By: Darren W. King | Wealth Management
Source: Bloomberg, Inc.
Key Takeaways:
- 2024 Fed GDP estimates move higher, up to 2.1% growth in 2024, well above late 2023 estimates at 1.4%
- Fed now indicates one rate cut in 2024, down from 3 earlier in the year
- S&P 500 up 4.2% and NASDAQ up 8.5 % in 2nd quarter. Global and small capitalization markets stall with mega cap technology and AI themes driving market returns
- The Core Consumer Price Index ends 2Q2024 at 3.4%, down from 3.8% in the 1Q2024
- Unemployment finishes June at 4.1%, highest reading since November 2021
- Private sector job growth stalls, still, wage growth finishes the 2nd quarter at 5.1%
Equity Strategy
We are expecting a more normalized return environment for equities for the remainder of 2024 with valuations needing to also normalize after the strong rally over the past nine months.
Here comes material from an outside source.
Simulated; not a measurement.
{"material": "amorphous Sb₂₈Si₂₇Se₃₅Te₁₀", "family": "infrared chalcogenide glasses", "design": {"base": "Se", "second": "Sb", "second_percent": 28, "third": "Te", "third_percent": 10, "fourth": "Si", "fourth_percent": 27}, "nominal_atomic_percent": {"Sb": 28.0, "Se": 35.0, "Si": 27.0, "Te": 10.0}, "method": "One cell of this glass, which learned potentials quenched from the melt and DFT then relaxed. One cell's values scatter about the glass's. The melts were cooled under a load, which was chosen to bring six trial glasses near their measured densities. So fast a quench leaves more disorder than a real glass has, and the composition may really crystallise or unmix. VASP then calculated the cells in r²SCAN+rVV10 at one k-point, without spin. A cell counts as relaxed if no force is over 0.15 eV/Å. A learned potential proposes how the ions follow a strain or a field, and directions in which it slides are pinned. That can leave one cell's modulus a fifth too high. The moduli are Voigt's averages, an upper bound. Neighbours are counted within 0.4 Å of the sum of their covalent radii but not across four-membered rings, and their means are over the atoms. The mean bond length averages each kind of bond's median. The formation energy is from the elements' crystals and molecules, whose runs had their own cutoff and k-meshes, with no correction. The electrons' responses are plain r²SCAN's. The spectrum is of independent electrons on a finer mesh, with the empty bands raised by HSE06's shift. Tauc's line is fitted where α is 100,000 to 400,000 per cm. The index is at 1550 nm, from that spectrum alone. The index leaves out the defects' absorption, below the Tauc gap or under 0.25 eV in r²SCAN. A nearly gapless cell's index can be a fifth from the others'.", "check_against_measurements": {"summary": "Against measurements on chalcogenide films and glasses, this method's mean error, and its root-mean-square error in a change, were: density 3% low and 4% (32 cases, and 1 with no value); Young's modulus 14% low and 20% (32 cases); index 7% high and 11% (18 cases); dielectric constant κ 4% high and 24% (8 cases, and 2 with no value); Tauc gap 22% low and 29% (27 cases). Over amorphous materials of all sorts, they were 1% high and 2% for 50 bond lengths, and 1% high and 13% for 53 coordination numbers. Between like materials the Tauc gap did no better than predicting no change. There were too few cases to judge dielectric constant κ. No formation energy or thermal conductivity was compared.", "properties": {"density": {"bar": "met", "least_change_taken_as_resolved": "10%"}, "Young's modulus": {"bar": "missed, with an error in a change of 20%, against a bar of 13% and 44% for predicting no change", "least_change_taken_as_resolved": "22%"}, "refractive index": {"bar": "missed, with an error in a change of 11%, against a bar of 3.5% and 22% for predicting no change", "least_change_taken_as_resolved": "13%"}, "mean bond length": {"bar": "missed, with an error in a change of 2.7% among films, against a bar of 2% and 22% for predicting no change", "least_change_taken_as_resolved": "4%"}, "mean coordination number": {"bar": "missed, with an error in a change of 13% (15% among films), against a bar of 10% and 69% for predicting no change", "least_change_taken_as_resolved": "17%"}}, "failed": {"Tauc gap, between like materials": "an error in a change of 29%, against a bar of 9% and 24% for predicting no change"}}, "atoms_in_the_cell": {"Sb": 28, "Se": 35, "Si": 27, "Te": 10}, "density_g_per_cm3": 4.42, "youngs_modulus_gpa": 24.345, "mean_coordination": 2.82, "mean_bond_length_angstrom": 2.526, "formation_energy_ev_per_atom": -0.137, "bulk_modulus_gpa": 16.528, "shear_modulus_gpa": 9.703, "failures": [], "structure_from_the_learned_potential": {"cubic_cell_side_angstrom": 14.58, "positions_angstrom": {"Sb": [[13.757, 9.937, 3.026], [3.474, 11.745, 10.223], [4.349, 8.457, 6.024], [11.288, 12.348, 10.715], [7.43, 1.37, 12.804], [5.707, 2.806, 3.995], [4.859, 11.599, 12.787], [13.19, 13.641, 2.477], [13.948, 9.087, 6.778], [14.238, 11.074, 14.089], [12.903, 13.07, 6.224], [0.693, 7.672, 3.892], [9.274, 7.856, 2.487], [10.621, 7.383, 5.002], [6.022, 8.972, 12.155], [11.868, 9.991, 5.122], [6.646, 4.095, 12.789], [10.688, 13.298, 8.048], [11.924, 8.136, 1.242], [3.218, 9.044, 3.412], [0.58, 6.921, 1.086], [6.378, 0.834, 6.014], [12.409, 8.517, 9.21], [0.196, 11.644, 7.852], [9.198, 0.474, 5.483], [5.844, 0.176, 0.48], [3.772, 13.201, 2.252], [12.025, 9.453, 13.282]], "Se": [[4.802, 5.544, 9.864], [6.973, 3.147, 7.923], [2.955, 2.627, 8.056], [8.611, 12.777, 12.912], [2.327, 8.029, 7.714], [7.824, 4.368, 4.379], [9.742, 11.953, 3.54], [3.4, 6.293, 13.016], [1.19, 5.345, 10.016], [10.675, 2.449, 2.191], [1.48, 3.978, 4.664], [7.518, 6.549, 7.508], [3.984, 11.113, 6.386], [6.244, 13.305, 4.328], [6.214, 0.26, 10.799], [3.275, 3.632, 0.72], [13.203, 1.724, 9.79], [11.518, 4.975, 10.768], [3.122, 2.643, 11.663], [14.317, 0.744, 6.373], [2.157, 0.641, 2.751], [13.724, 5.583, 7.255], [7.274, 12.597, 7.664], [1.385, 13.148, 11.119], [14.013, 3.05, 1.76], [10.443, 4.432, 7.067], [2.224, 12.81, 0.197], [10.092, 9.342, 8.269], [11.45, 13.438, 0.522], [9.72, 1.863, 10.174], [7.228, 9.755, 5.112], [11.446, 2.108, 13.333], [14.497, 4.197, 12.972], [4.519, 5.321, 5.988], [0.382, 0.753, 13.654]], "Si": [[13.274, 10.912, 9.885], [6.121, 11.652, 5.897], [9.54, 13.448, 1.804], [12.886, 2.179, 5.313], [6.763, 12.721, 11.498], [13.84, 4.363, 5.325], [2.989, 5.94, 0.687], [13.58, 2.492, 14.133], [11.291, 1.15, 8.615], [10.853, 2.214, 6.539], [9.138, 0.934, 2.894], [1.347, 5.976, 7.816], [11.616, 2.715, 11.106], [8.309, 10.222, 3.095], [2.539, 4.388, 6.64], [3.025, 4.027, 9.88], [12.63, 5.535, 12.68], [12.648, 1.628, 2.994], [4.069, 4.104, 13.209], [0.793, 14.352, 1.109], [9.479, 10.483, 10.142], [0.371, 11.15, 11.538], [7.107, 1.826, 2.047], [7.683, 12.893, 0.439], [5.799, 5.121, 7.891], [8.247, 4.555, 6.602], [7.355, 11.362, 9.616]], "Te": [[5.754, 9.431, 9.384], [12.42, 5.655, 3.613], [6.615, 10.737, 1.242], [10.998, 5.679, 14.521], [1.781, 9.334, 0.263], [4.716, 6.963, 2.219], [13.923, 7.637, 12.297], [7.651, 4.01, 0.818], [2.085, 9.423, 10.89], [8.851, 8.956, 12.087]]}}, "structure_relaxed_by_dft": {"cubic_cell_side_angstrom": 14.555, "positions_angstrom": {"Sb": [[13.695, 9.932, 3.077], [3.475, 11.766, 10.182], [4.347, 8.462, 5.934], [11.217, 12.422, 10.707], [7.512, 1.333, 12.853], [5.696, 2.811, 3.965], [4.841, 11.53, 12.748], [13.146, 13.626, 2.449], [13.876, 9.063, 6.905], [14.181, 11.047, 14.103], [12.842, 13.064, 6.212], [0.733, 7.648, 3.868], [9.272, 7.87, 2.438], [10.557, 7.351, 4.995], [5.979, 8.906, 12.083], [11.794, 9.936, 5.208], [6.678, 4.073, 12.737], [10.642, 13.278, 8.053], [11.991, 8.062, 1.287], [3.212, 9.109, 3.301], [0.588, 6.859, 1.101], [6.358, 0.876, 6.034], [12.246, 8.538, 9.314], [0.13, 11.674, 7.881], [9.183, 0.495, 5.446], [5.747, 0.241, 0.413], [3.684, 12.923, 2.382], [12.01, 9.375, 13.269]], "Se": [[4.826, 5.58, 9.836], [6.988, 3.168, 7.918], [3.02, 2.613, 8.051], [8.597, 12.752, 12.923], [2.366, 7.997, 7.702], [7.857, 4.296, 4.35], [9.732, 11.942, 3.532], [3.357, 6.247, 13.041], [1.206, 5.322, 9.992], [10.637, 2.466, 2.135], [1.463, 3.931, 4.645], [7.526, 6.569, 7.435], [3.975, 11.077, 6.404], [6.171, 13.32, 4.341], [6.226, 0.28, 10.84], [3.353, 3.597, 0.758], [13.204, 1.702, 9.698], [11.557, 4.935, 10.703], [3.157, 2.634, 11.637], [14.278, 0.737, 6.395], [2.114, 0.421, 2.948], [13.707, 5.536, 7.261], [7.193, 12.632, 7.675], [1.391, 13.145, 11.096], [13.976, 3.092, 1.751], [10.459, 4.444, 7.062], [2.219, 12.713, 0.216], [10.038, 9.455, 8.19], [11.396, 13.388, 0.487], [9.72, 1.883, 10.128], [7.227, 9.737, 5.112], [11.5, 2.008, 13.275], [14.505, 4.181, 12.922], [4.521, 5.289, 5.931], [0.528, 0.797, 13.709]], "Si": [[13.189, 10.951, 9.913], [6.111, 11.64, 5.9], [9.499, 13.436, 1.796], [12.87, 2.163, 5.273], [6.744, 12.696, 11.505], [13.803, 4.331, 5.319], [3.038, 5.909, 0.758], [13.599, 2.482, 14.094], [11.262, 1.147, 8.57], [10.849, 2.227, 6.499], [9.101, 0.958, 2.86], [1.371, 5.954, 7.785], [11.646, 2.68, 11.066], [8.293, 10.228, 3.08], [2.547, 4.343, 6.61], [3.073, 4.039, 9.865], [12.631, 5.519, 12.625], [12.616, 1.649, 2.948], [4.104, 4.082, 13.2], [0.823, 14.282, 1.156], [9.434, 10.529, 10.102], [0.33, 11.158, 11.542], [7.074, 1.836, 1.994], [7.602, 12.927, 0.451], [5.802, 5.145, 7.849], [8.262, 4.553, 6.572], [7.299, 11.355, 9.602]], "Te": [[5.733, 9.39, 9.324], [12.381, 5.635, 3.594], [6.578, 10.733, 1.249], [10.921, 5.674, 14.397], [1.755, 9.271, 0.222], [4.811, 7.03, 2.2], [13.942, 7.627, 12.209], [7.587, 4.082, 0.833], [2.043, 9.438, 10.817], [8.822, 8.986, 12.074]]}}, "run_times": ["melt and quench on a learned NEP in LAMMPS, and an anneal on PET-MAD-S 1.6, 6 runs (100 atoms): 1,119 to 1,245 s each on 4 vCPUs (AMD EPYC).", "r²SCAN+rVV10 relaxation in VASP, 6 runs (100 atoms): 448 to 932 s each on 16 vCPUs (AMD EPYC, Intel Xeon).", "r²SCAN response to a field in VASP, with no result, 2 runs: 104 to 108 s each on 16 vCPUs (AMD EPYC).", "r²SCAN+rVV10 elastic constants in VASP, 6 runs (100 atoms): 775 to 1,178 s each on 16 vCPUs (AMD EPYC, Intel Xeon).", "HSE06 levels in VASP, 4 runs (100 atoms): 145 to 199 s each on 16 vCPUs (AMD EPYC, Intel Xeon).", "r²SCAN optical spectrum in VASP, 4 runs (100 atoms): 341 to 1,039 s each on 16 vCPUs (AMD EPYC, Intel Xeon).", "r²SCAN response to a field in VASP, 2 runs (100 atoms): 3,181 to 6,173 s each on 16 vCPUs (AMD EPYC).", "r²SCAN+rVV10 force constants in VASP, 2 runs (100 atoms): 442 to 639 s each on 16 vCPUs (AMD EPYC, Intel Xeon)."]}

However, we do see a continued broadening of equity returns out of technology and AI themes and into other areas of the market that have not participated. We see the first Fed rate cut as the catalyst. We do not see a Democrat or Republican win in the presidential election changing fiscal policy. Whether looser regulation, tariffs, ending green energy initiatives, continued direct entitlement spending, or continued infrastructure spending; we see a higher level of inflation and a free spending economy over the longer term. Equity markets believe economic growth is strong enough and inflation is falling fast enough for the Fed to rescue lofty equity valuations. An orderly return to a more normalized rate environment could prove to be a powerful catalyst for equities to avoid any major market correction in the near term.
Fixed Income Strategy
Within the fixed income markets; interest rate, fed policy, and market traders are somewhere between one and two interest rate cuts this year, following weaker economic data over the past two months. Ten-year treasury rates are currently at 4.28%, up 10 basis points from the end of the first quarter, but down substantially from earlier this summer before softer data influenced markets. The corporate bond market is still offering yields north of 5%. We see rates moving lower over the intermediate term, and we see current interest rate levels as an opportune period to extend portfolio duration, invest excess cash in fixed income markets, or take some profits from equity portfolios to add to fixed income exposure.